The artist’s projects range in size and scope, but they all ultimately underscore how humanity can easily devastate the environment—but also how we can just as easily give something back. For instance, her AgBag—sacks made from diaper technology to adjust to changes in moisture filled with soil—can be installed on building façades, draped over parking deck rails, or otherwise integrated into existing manmade structures. Once planted, they can increase the leaf area index of a city to help improve its air quality.

On a smaller, species-specific level, “Moth Cinema” seeks to make light pollution less of a hazard for our winged nighttime friends, while also providing entertainment for humans. The artist shoots light over a garden filled with moth-tested-and-approved plants. The shadows of the moths and other nocturnal insects as they flit around are projected onto screens or blank walls.

The difficulty with activism art like “Moth Cinema” is that, although momentarily comforting and beautifully utopian, it doesn’t always provide answers to the big questions of environmental sustainability. But Jeremijenko isn’t trying to answer the big questions, per se. Instead, she seeks to address, in her words, “the crisis of agency, that sense of ‘what can we do’ that everyone feels” when the topic of global warming comes up.

During the panel discussion, Jean Case, co-founder of The Case Foundation, and Megan Smith, the United States Chief Technology Officer in the White House Office of Science and Technology Policy, joined Jeremijenko to discuss women’s contributions to innovations in technology. While these accomplished women seemed to have much to say on the matter, the conversation was jumbled and often veered toward self-promotion.

Smith and Case spoke authoritatively on their respective initiatives and investments within the bio-tech fields, in a way that seemed like they might already have all the answers. But Jeremijenko offered, humbly, “Nobody trusts artists. As an artist, you’re only has persuasive as the things you can produce. In that way, artists stand in for the Everyman.”

That might be why we need Jeremijenko’s whimsical, if not always pragmatic, approaches to big questions like global warming—to remind us that we have all a role to play in the quest for change, even if we’re not scientists.

§ §

▸ Required work
According to the selected passage on Jeremijenko's environmental art, what are the shadows of the moths and other nocturnal insects projected onto in "Moth Cinema"?

▸ The data
§ §

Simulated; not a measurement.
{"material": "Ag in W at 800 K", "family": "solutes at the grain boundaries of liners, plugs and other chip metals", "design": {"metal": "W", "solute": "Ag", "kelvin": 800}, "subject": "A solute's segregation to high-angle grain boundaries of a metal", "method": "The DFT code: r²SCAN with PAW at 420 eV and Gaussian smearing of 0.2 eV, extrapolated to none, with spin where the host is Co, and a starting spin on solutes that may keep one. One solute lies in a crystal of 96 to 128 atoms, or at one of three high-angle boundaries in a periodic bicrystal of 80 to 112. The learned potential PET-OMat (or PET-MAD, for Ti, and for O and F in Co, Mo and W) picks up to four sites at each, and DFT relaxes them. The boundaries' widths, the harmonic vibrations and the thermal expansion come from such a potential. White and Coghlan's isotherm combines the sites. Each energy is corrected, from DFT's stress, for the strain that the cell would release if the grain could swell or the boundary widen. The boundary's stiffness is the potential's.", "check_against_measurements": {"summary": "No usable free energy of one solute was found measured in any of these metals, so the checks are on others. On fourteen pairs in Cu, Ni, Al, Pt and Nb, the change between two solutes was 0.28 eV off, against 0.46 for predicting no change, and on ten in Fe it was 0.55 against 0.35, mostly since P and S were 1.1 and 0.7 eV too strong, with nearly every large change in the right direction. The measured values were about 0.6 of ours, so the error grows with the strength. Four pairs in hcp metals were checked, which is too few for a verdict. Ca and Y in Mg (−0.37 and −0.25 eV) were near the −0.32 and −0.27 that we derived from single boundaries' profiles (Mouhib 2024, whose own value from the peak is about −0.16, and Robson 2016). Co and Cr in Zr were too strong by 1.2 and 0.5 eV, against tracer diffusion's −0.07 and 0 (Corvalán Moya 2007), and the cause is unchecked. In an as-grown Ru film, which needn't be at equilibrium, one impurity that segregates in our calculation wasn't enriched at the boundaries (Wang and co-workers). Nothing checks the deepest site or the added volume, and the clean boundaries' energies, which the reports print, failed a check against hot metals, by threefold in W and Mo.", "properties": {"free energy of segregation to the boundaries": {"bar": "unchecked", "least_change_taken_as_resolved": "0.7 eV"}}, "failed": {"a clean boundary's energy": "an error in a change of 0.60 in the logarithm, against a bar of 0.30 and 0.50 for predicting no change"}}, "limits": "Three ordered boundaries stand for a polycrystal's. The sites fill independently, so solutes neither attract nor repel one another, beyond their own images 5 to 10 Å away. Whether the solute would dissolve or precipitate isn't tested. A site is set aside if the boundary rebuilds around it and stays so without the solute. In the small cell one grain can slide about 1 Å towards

§ §

▸ Reply to the exercise
Screens or blank walls.